Monday’s are always the hardest days in my eyes. We have to resettle some of our most tricksy characters, because all of the routines that we try to embed as common practice in a school, can easily go out of the window once the wifi code is back in their possession and the gamer tag and instagram personas are once again engaged. Two days of late nights, lie ins, ignoring all social norms to get out of pyjamas, untold amounts of junk food and making their Mom do everything for them really begins to take their toll, and I’m only talking about the teachers here.

So when you couple all of that with 30 degrees of pure heat, in a school where there is no air con, it really does become a recipe for disaster. Especially for us in Blighty, who as recently as 5 days ago were suffering from torrential rain and a weather forecast a kin to October. Dressing for work in the UK is a total ballache in my eyes because we never fully have the ability to embrace one wardrobe or the other. Don’t you dare have ideas above your station of packing away you winter coat in June, or the audacity to kick those open toe sandals to the attic in November, because UK is a fan of “Indian Summers” and “seasonal showers’ throughout the year, you know, just to keep us on our toes. You all think that Bear Grylls went through SAS training to make him prepared for all occasions? Nope, he just grew up in England where “Keep Calm and Carry On”, is just a sentiment for “Who bloody know’s whats going to happen, just go with it, and if you could do your best not to complain/be sarcastic about it, that would be great, thanks”.

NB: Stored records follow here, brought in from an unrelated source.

Simulation summary

Within r²SCAN+U, Han purple (BaCuSi<sub>2</sub>O<sub>6</sub>) in I4/mmm is found to have a D<sub>calc</sub> of 4.22 g/cm3 and an E<sub>compound</sub> − E<sub>competing</sub> phases of 7 meV atom⁻¹.
Within r²SCAN, Pd<sub>3</sub>SnO<sub>8</sub> in P2/m is found to have a D<sub>calc</sub> of 6.37 g/cm3 and a cohesion energy of 3.95 eV atom⁻¹.
Within r²SCAN+rVV10, CoIrSe3 in P21/c is found to have a D<sub>calc</sub> of 9.48 g/cm3, an E<sub>compound</sub> − E<sub>competing</sub> phases of 56 meV atom⁻¹ and a cohesion energy of 4.45 eV atom⁻¹.
Within r²SCAN+rVV10, MgIn<sub>2</sub>Se<sub>4</sub> in R-3m is found to have a D<sub>calc</sub> of 4.98 g/cm3, an E<sub>compound</sub> − E<sub>competing</sub> phases of -11 meV atom⁻¹ and a cohesion energy of 3.47 eV atom⁻¹.
Pr<sub>23</sub>Os<sub>7</sub>Tl<sub>4</sub> in P6<sub>3</sub>mc was studied in r²SCAN, where its D<sub>calc</sub> equals 8.91 g/cm3, its E<sub>compound</sub> − E<sub>competing</sub> phases equals 28 meV atom⁻¹ and its density of states at the Fermi energy equals 0.93 per eV per atom.
Within r²SCAN+rVV10, NaTlCl<sub>2</sub> in R-3m is found to have a D<sub>calc</sub> of 4.69 g/cm3, an E<sub>compound</sub> − E<sub>competing</sub> phases of 34 meV atom⁻¹ and a cohesion energy of 3.17 eV atom⁻¹.
VSbO<sub>5</sub> in C2/c was studied in r²SCAN+rVV10, where its D<sub>calc</sub> equals 4.25 g/cm3 and its cohesion energy equals 5.15 eV atom⁻¹.
Measurements on SiP (Cmc21) find a density of 2.4 g/cm³ (powder). Within r²SCAN, SiP in P4<sub>2</sub>/m is found to have a D<sub>calc</sub> of 2.01 g/cm3, an E<sub>compound</sub> − E<sub>competing</sub> phases of 26 meV atom⁻¹ and a cohesion energy of 4.18 eV atom⁻¹.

Which in essence is why I think that we struggle with weather, especially in schools. We are just not prepared. See, whether you like it or not, we are creatures of habit. We like to know whats happening when, and how. And anyone who disagrees with this is currently trekking somewhere in Thailand on a gap yah, and as soon as they return, they will slip nicely back into “What times the next brew peeps?” So all that we can actually prepare for, is expect the unexpected, and however our pupils react, you better damn sure prepare yourself for the ride, because if they’re going down, they’ll be taking you with them. If you live a climate where you know whats coming, you can have a contingency plan in place, whether that be snow chains on minibuses or air con and slip slop slap throughout.

So today, I spent it dealing with grotty, way too hot kids. They were like babies that you struggle to keep cool in the heat, and you don’t know what to do, or whats wrong with them, because they are babies, and babies don’t have the power of speech. And neither, I discovered, and not for the first time, do teenagers. Especially the boys. I can only imagine that with the heat, it took away their power of speech. It was the heat version of watering a Gremlin after midnight. With each degree increase of heat, the most put together lad was turned into a whining mess.

I do empathise, I was in a breathable skirt with my arms out to breath, whilst they were in too short black trousers (its that time of year where they have their growth spurt but parents refuse to buy new trousers until September, I both find it hilarious and sad to see some of the arguments the trousers are having with their shoes).

So what can be done to make their day more bareable, and in doing so my own? Well for one, I’m bringing my water gun to school tomorrow. I might be in the Senior Leadership Team, but even I can remember what it was like to be kid in school, and if i’m struggling to concentrate, then they sure as hell are.

If they annoy me tomorrow, and I squirt them in the face, they will cool off and I will feel a release. Win Win!